Reviewed by Dennis Schwartz

Martin Scorsese (“Taxi Driver”/”Raging Bull”/”Goodfellas”) directs a misconceived remake of J. Lee Thompson’s modestly budgeted b/w 1962 film noir version starring Gregory Peck and Robert Mitchum. All it does is keep the same nasty psycho ex-con character going after the lawyer and threatening his family, leaving the same unpleasant scene without adding much that’s meaningful to such a slight tale (a tale that most likely got all it could out of its story the first time around). Mitchum, after brilliantly playing the sadist with a brooding menace, returns for a brief cameo as the town law man, and might be the best thing about this big budget (made for a reported $34 million) wide-screen color pic (Peck as the psycho’s attorney and Martin Balsam as the judge also return in brief cameos). There’s nothing about this ugly brutal film that’s improved to warrant it being remade. It follows along the same formulaic path as the original, and offers the same meager results. Except this time it isn’t fresh. The script by Wesley Strick fails on the whole, working only in parts. What it does is add on modern sensibilities and it makes the lawyer less honorable and the felon more nasty. Though not an artistic success, the commercial film was a box office success.

After serving a 14 year prison sentence for a violent sexual assault, a heavily tattooed, Bible-spouting, self-educated Max Cady (Robert De Niro) is released and goes to New Essex, North Carolina to harass and seek vengeance on his former public defender Sam Bowden (Nick Nolte), someone he blames for botching his case by withholding evidence in the form of a report that could have acquitted him of the charges against him.

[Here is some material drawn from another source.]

DFT results

Within RPBE//rev-vdW-DF2, the loss of one H atom from adsorbed CCHCHC(O)CHC to the Mo(110) surface, leaving CCHC(O)CHCC* and H* is found to have an E_TS − E_IS, with the adsorbed reactant as initial state of 0.94 eV.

Sam has a strained marital relationship with his neurotic wife Julie (Jessica Lange) over his past indiscretions and this has affected his troubled teenage daughter Danielle (Juliette Lewis), who is rebellious and sexually curious. He’s also flirting with having an affair with colleague Lori Davis (Illeana Douglas). Cady zeroes in on the females as his sexual targets, and manages to get away with his shadowy designs by acting threatening but within the thin framework of the law.

It’s basically an exploitation shocker that’s a scary take on a family being preyed on by a maniac, whose sole purpose is to frighten the viewer in an entertaining way like a roller coast ride. This makes it not too much different from the usual Hollywood blockbuster thriller. What you get is a talented filmmaker lending his hand on such a feeble project by keeping it smartly stylish, technically sound, having a moody Bernard Herrmann score again in place and tweaking the story by expanding all the main characters as being problematic not only the psychopath.

The only thing I got out of this film is a sense of deja vu that I could do without.